Demand Generation
Marketing activities that expand target customer awareness and fill the sales pipeline with leads. Focuses on lead acquisition and customer conversion.
What is Demand Generation?
Demand Generation (Demand Gen, DG) is a collective term for marketing activities that expand target customer awareness and supply leads (prospects) to the sales pipeline. By combining advertising, webinars, email campaigns, SEO, and content marketing, it creates customer desire for your product. Beyond raw lead numbers, it emphasizes acquiring high-quality leads that the sales team can actually discuss opportunities with.
In a nutshell: Like a restaurant promoting “our new menu is delicious” on social media to attract customers wanting to try it—marketing activities that generate customer demand.
Key points:
- What it does: Marketing tactics that stimulate customer purchase needs and generate leads
- Why it’s needed: Ensure sales team engagement opportunities and increase revenue
- Who uses it: Marketing professionals, sales planners, business development managers
Why it matters
Sales success depends more on “number of opportunities” than “individual skill level.” Even top performers can’t hit targets without opportunities. Demand Generation provides continuous opportunities, supporting sales goals.

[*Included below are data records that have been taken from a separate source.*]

Relaxed structures: Fm-3m CaS(100) on Amm2 BaTiO3(100)

1 cell of CaS(100) on 1 of BaTiO3(100), with [01-1] along [011]; the film is strained by +0.0% and −0.3% in the plane and +0.3% along its normal. The learned potential PET-MAD placed the film on the substrate, for up to three pairs of terminations. DFT then relaxed up to 6 Å on each side of the interface, with the rest of the substrate held and the rest of the film rigid, and the same atoms of each slab alone.

The interface (5 Ba, 7 Ca, 15 O, 7 S and 5 Ti atoms), relaxed in r2SCAN+rVV10:
39
Lattice="4.0134 0 0 0.0106 4.0134 0 0 0 50.4" pbc="T T F"
O 2.067 2.065 6.624
Ba 0.015 4.011 6.672
O 2.048 0.068 8.531
O 0.071 2.046 8.531
Ti 1.984 1.973 8.516
Ba 0.006 0.003 10.568
O 2.067 2.062 10.559
O 2.055 0.081 12.529
Ti 1.97 1.965 12.529
O 0.087 2.055 12.529
Ba 0.005 0.005 14.515
O 2.067 2.062 14.515
O 2.055 0.081 16.501
Ti 1.97 1.965 16.501
O 0.087 2.055 16.501
Ba 0.005 0.005 18.487
O 2.067 2.062 18.487
O 2.056 0.09 20.474
Ti 1.959 1.955 20.47
O 0.096 2.056 20.474
Ba 4.012 0 22.469
O 2.076 2.071 22.452
Ti 1.951 1.948 24.425
O 2.063 0.096 24.468
O 0.102 2.062 24.468
Ca 0.046 0.047 26.412
S 2.088 2.083 26.844
S 0.064 0.066 29.493
Ca 2.076 2.071 29.588
Ca 0.065 0.067 32.377
S 2.077 2.074 32.377
S 0.065 0.067 35.227
Ca 2.077 2.074 35.227
Ca 0.065 0.067 38.078
S 2.077 2.074 38.078
S 0.066 0.066 40.902
Ca 2.079 2.073 40.937
Ca 0.069 0.064 43.697
S 2.08 2.072 43.778

The strained slab of Fm-3m CaS(100) alone (7 Ca and 7 S atoms), relaxed in r2SCAN+rVV10:
14
Lattice="4.0134 0 0 0.0106 4.0134 0 0 0 30.24" pbc="T T F"
S 2.078 2.077 6.566
Ca 0.066 0.07 6.661
S 0.065 0.071 9.44
Ca 2.077 2.078 9.418
Ca 0.065 0.072 12.27
S 2.077 2.079 12.27
S 0.065 0.072 15.121
Ca 2.077 2.079 15.121
Ca 0.065 0.072 17.971
S 2.077 2.079 17.971
S 0.065 0.071 20.795
Ca 2.079 2.078 20.83
Ca 0.068 0.07 23.59
S 2.08 2.077 23.671

The interface (5 Ba, 7 Ca, 15 O, 7 S and 5 Ti atoms), relaxed in r2SCAN+rVV10:
39
Lattice="4.0134 0 0 0.0106 4.0134 0 0 0 51.2" pbc="T T F"
O 2.101 0.146 6.739
O 0.157 2.097 6.738
Ti 1.956 1.95 6.859
Ba 0.008 0.006 8.656
O 2.075 2.068 8.738
O 2.066 0.1 10.725
Ti 1.951 1.947 10.741
O 0.108 2.064 10.724
Ba 0.005 0.005 12.706
O 2.067 2.062 12.706
O 2.055 0.081 14.691
Ti 1.97 1.965 14.691
O 0.087 2.055 14.691
Ba 0.005 0.005 16.677
O 2.067 2.062 16.677
O 2.055 0.081 18.663
Ti 1.97 1.965 18.663
O 0.087 2.055 18.663
Ba 0.007 0.008 20.62
O 2.065 2.06 20.639
O 2.044 0.072 22.63
O 0.076 2.044 22.63
Ti 1.98 1.976 22.668
Ba 0.008 0.01 24.464
O 2.055 2.05 24.621
Ca 2.041 2.038 27.311
S 0.03 0.032 27.473
S 2.041 2.038 30.209
Ca 0.029 0.031 30.261
S 0.029 0.032 33.072
Ca 2.041 2.038 33.072
Ca 0.029 0.032 35.923
S 2.041 2.038 35.923
S 0.029 0.032 38.774
Ca 2.041 2.038 38.774
Ca 0.031 0.031 41.632
S 2.041 2.038 41.597
Ca 2.044 2.035 44.392
S 0.032 0.03 44.474
Relaxed structures: CaCoNiSi2

The Co and Ni atoms of CaCoNiSi2 were arranged in different patterns on the sites that they share. All patterns used one cell of 20 atoms with 8 of these sites, and the atoms and the lattice relaxed.

CaCoNiSi2 (I-4m2), relaxed in r2SCAN:
{"group": "I-4m2", "cell": {"a": 3.887, "c": 9.856}, "sites": [["Ca", "2a", 0, 0, 0], ["Co", "2d", 0, 0.5, 0.75], ["Ni", "2c", 0, 0.5, 0.25], ["Si", "4e", 0, 0, 0.37]]}

CaCoNiSi2 (I-4m2), relaxed in PBEsol:
{"group": "I-4m2", "cell": {"a": 3.868, "c": 9.793}, "sites": [["Ca", "2a", 0, 0, 0], ["Co", "2d", 0, 0.5, 0.75], ["Ni", "2c", 0, 0.5, 0.25], ["Si", "4e", 0, 0, 0.3711]]}

CaCoNiSi2 (P42/mmc), relaxed in r2SCAN:
{"group": "P4_2/mmc", "cell": {"a": 3.889, "c": 9.851}, "sites": [["Ca", "2c", 0, 0.5, 0], ["Co", "2e", 0, 0, 0.25], ["Ni", "2f", 0.5, 0.5, 0.25], ["Si", "4i", 0, 0.5, 0.3698]]}

CaCoNiSi2 (P42/mmc), relaxed in PBEsol:
{"group": "P4_2/mmc", "cell": {"a": 3.869, "c": 9.787}, "sites": [["Ca", "2c", 0, 0.5, 0], ["Co", "2e", 0, 0, 0.25], ["Ni", "2f", 0.5, 0.5, 0.25], ["Si", "4i", 0, 0.5, 0.3709]]}

CaCoNiSi2 (I-4), spin-polarized, relaxed in PBEsol:
{"group": "I-4", "cell": {"a": 5.482, "c": 19.52}, "sites": [["Ca", "8g", 0.2483, 0.7502, 0.8748], ["Co", "2b", 0, 0, 0.5], ["Co", "2c", 0, 0.5, 0.25], ["Co", "4e", 0, 0, 0.2498], ["Ni", "2a", 0, 0, 0], ["Ni", "2d", 0, 0.5, 0.75], ["Ni", "4f", 0, 0.5, 0.5001], ["Si", "8g", 0.2467, 0.2524, 0.3098], ["Si", "8g", 0.2472, 0.2477, 0.4394]]}

CaCoNiSi2 (Imma), relaxed in PBEsol:
{"group": "Imma", "cell": {"a": 5.477, "b": 19.581, "c": 5.463}, "sites": [["Ca", "4a", 0, 0, 0], ["Ca", "4e", 0, 0.25, 0.5036], ["Co", "8g", 0.25, 0.1248, 0.25], ["Ni", "8g", 0.25, 0.1252, 0.75], ["Si", "8h", 0, 0.0644, 0.495], ["Si", "8h", 0, 0.1855, 0.0066]]}
Relaxed structures: Sn3Si3Ge10

One point defect at a time was put into Sn3Si3Ge10: Ge-on-Sn antisite (next to 2 Ge and 2 Si); Si-on-Sn antisite (next to 2 Ge and 2 Si); H interstitial. The perfect cell has 32 atoms. Its lattice was held, and the atoms relaxed.

A neutral Ge-on-Sn antisite (next to 2 Ge and 2 Si) in Sn3Si3Ge10 (Imm2), 32-atom cell, relaxed in PBE:
32
Lattice="-8.3066 0 0 0 8.3121 0 0 0 -11.7638" pbc="T T T"
Ge 0 0 -11.654
Si 0 4.156 -11.626
Ge -6.238 0 -10.294
Ge -2.069 0 -10.294
Ge -6.336 4.156 -10.228
Ge -1.97 4.156 -10.228
Ge -6.349 2.062 -8.827
Ge -1.958 2.062 -8.827
Ge -6.349 6.25 -8.827
Ge -1.958 6.25 -8.827
Sn -4.153 2.051 -7.331
Si 0 2.059 -7.346
Sn -4.153 6.261 -7.331
Si 0 6.253 -7.346
Ge 0 0 -5.936
Ge 0 4.156 -5.932
Si -4.153 0 -5.762
Ge -4.153 4.156 -5.771
Ge -6.217 0 -4.451
Ge -2.089 0 -4.451
Ge -6.225 4.156 -4.41
Ge -2.082 4.156 -4.41
Ge -6.144 2.06 -2.995
Ge -2.162 2.06 -2.995
Ge -6.144 6.252 -2.995
Ge -2.162 6.252 -2.995
Si -4.153 1.992 -1.562
Si -4.153 6.32 -1.562
Sn 0 2.106 -1.445
Sn 0 6.206 -1.445
Ge -4.153 0 -0.068
Sn -4.153 4.156 -0.047

A neutral Si-on-Sn antisite (next to 2 Ge and 2 Si) in Sn3Si3Ge10 (Imm2), 32-atom cell, relaxed in PBE:
32
Lattice="-8.3066 0 0 0 8.3121 0 0 0 -11.7638" pbc="T T T"
Ge 0 0 -11.654
Si 0 4.156 -11.625
Ge -6.238 0 -10.294
Ge -2.069 0 -10.294
Ge -6.342 4.156 -10.218
Ge -1.965 4.156 -10.218
Ge -6.354 2.054 -8.819
Ge -1.952 2.054 -8.819
Ge -6.354 6.258 -8.819
Ge -1.952 6.258 -8.819
Si 0 2.024 -7.317
Sn -4.153 2.051 -7.333
Sn -4.153 6.261 -7.333
Si 0 6.288 -7.317
Si 0 0 -5.935
Ge 0 4.156 -5.925
Si -4.153 0 -5.767
Ge -4.153 4.156 -5.772
Ge -6.247 0 -4.479
Ge -2.059 0 -4.479
Ge -6.224 4.156 -4.41
Ge -2.082 4.156 -4.41
Ge -6.15 2.055 -3.004
Ge -2.156 2.055 -3.004
Ge -6.15 6.257 -3.004
Ge -2.156 6.257 -3.004
Si -4.153 1.987 -1.571
Si -4.153 6.325 -1.571
Sn 0 2.107 -1.445
Sn 0 6.205 -1.445
Ge -4.153 0 -0.07
Sn -4.153 4.156 -0.047

A neutral H interstitial in Sn3Si3Ge10 (Imm2), 32-atom cell, relaxed in PBE:
33
Lattice="-8.3066 0 0 0 8.3121 0 0 0 -11.7638" pbc="T T T"
Ge 0 0.021 -11.634
Si 0 4.19 -11.626
Ge -6.326 4.176 -10.25
Ge -1.981 4.176 -10.25
Ge -6.22 8.293 -10.315
Ge -2.086 8.293 -10.315
Ge -6.274 2.058 -8.918
Ge -2.033 2.058 -8.918
Ge -6.319 6.244 -8.834
Ge -1.988 6.244 -8.834
Si 0 1.847 -7.652
Si 0 6.232 -7.421
Sn -4.153 2.078 -7.307
Sn -4.153 6.296 -7.305
H 0 3.133 -6.673
Sn 0 8.298 -5.862
Ge -4.153 4.195 -5.763
Si -4.153 0.035 -5.737
Ge 0 4.57 -5.625
Ge -6.121 0.052 -4.344
Ge -2.186 0.052 -4.344
Ge -6.162 4.228 -4.313
Ge -2.145 4.228 -4.313
Ge -6.131 2.117 -2.928
Ge -2.176 2.117 -2.928
Ge -6.11 6.311 -2.914
Ge -2.197 6.311 -2.914
Si -4.153 2.034 -1.508
Si -4.153 6.36 -1.488
Sn 0 2.129 -1.412
Sn 0 6.242 -1.432
Ge -4.153 0.026 -0.053
Sn -4.153 4.195 -0.029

Through Demand Generation, customer touchpoints increase, raising brand awareness and differentiating from competitors. The same product sells differently when customers recognize it versus hearing it for the first time.
How it works
Demand Generation involves multiple steps. Step 1: Awareness uses content marketing and SEO to introduce your product to target customers. Step 2: Interest provides detailed information through webinars and whitepapers, showing how your product solves problems.
Step 3: Lead acquisition gathers prospect information through email registration. Step 4: Lead nurturing builds trust through regular email and content, preparing customers to buy. Finally, Sales handoff passes mature leads to the sales team for discussions.
These steps transform customers from “maybe this is a problem” to “I definitely want this product.”
Real-world use cases
SaaS company trial user acquisition
A cloud accounting software marketing team hosts CPA seminars saying “AI cuts accounting work by 80%.” Event attendees register for email, then receive weekly “efficiency case studies” via email to build interest. When ready, mature users move to sales for conversations.
B2B manufacturing trade show activity
An industrial machinery maker exhibits at industry conferences, distributing “Cost savings whitepaper” to visitors. Email capture from downloads, then 3 months of demo videos, case studies, and success stories develop the lead.
Startup awareness building
A new project management tool publishes regular blog posts like “How remote teams increased productivity 25%” targeting high search rankings. Articles drive free trial signups, converting users to leads.
Related terms
- Lead — Demand Generation’s end product: prospect information
- Marketing Automation — Tools that automate and scale Demand Generation
- SEO — Critical awareness-building tactic
- Webinar — Effective content format for lead nurturing
- Lead Scoring — Determines which leads to pass to sales
- Sales Pipeline — The target filled by Demand Generation
Frequently asked questions
Q: What’s the most effective Demand Generation tactic?
A: It depends on industry and audience. IT buyers respond to content marketing and SEO; executives to industry conferences and whitepapers. The key is combining multiple tactics across all phases: awareness → interest → lead acquisition → nurturing → sales handoff.
Q: What’s the difference between Demand Generation and business development (BD)?
A: Demand Generation is marketing-driven, collecting many prospects. BD is sales-driven, opening deals from existing networks. Both complement each other, maximizing opportunities.
Q: How do I measure Demand Generation effectiveness?
A: Key metrics: “leads acquired,” “lead quality (% that convert to sales discussions),” and “sales progression (% of passed leads becoming customers).” Most important is whether marketing-generated leads actually convert. Close communication with sales and continuous improvement are essential.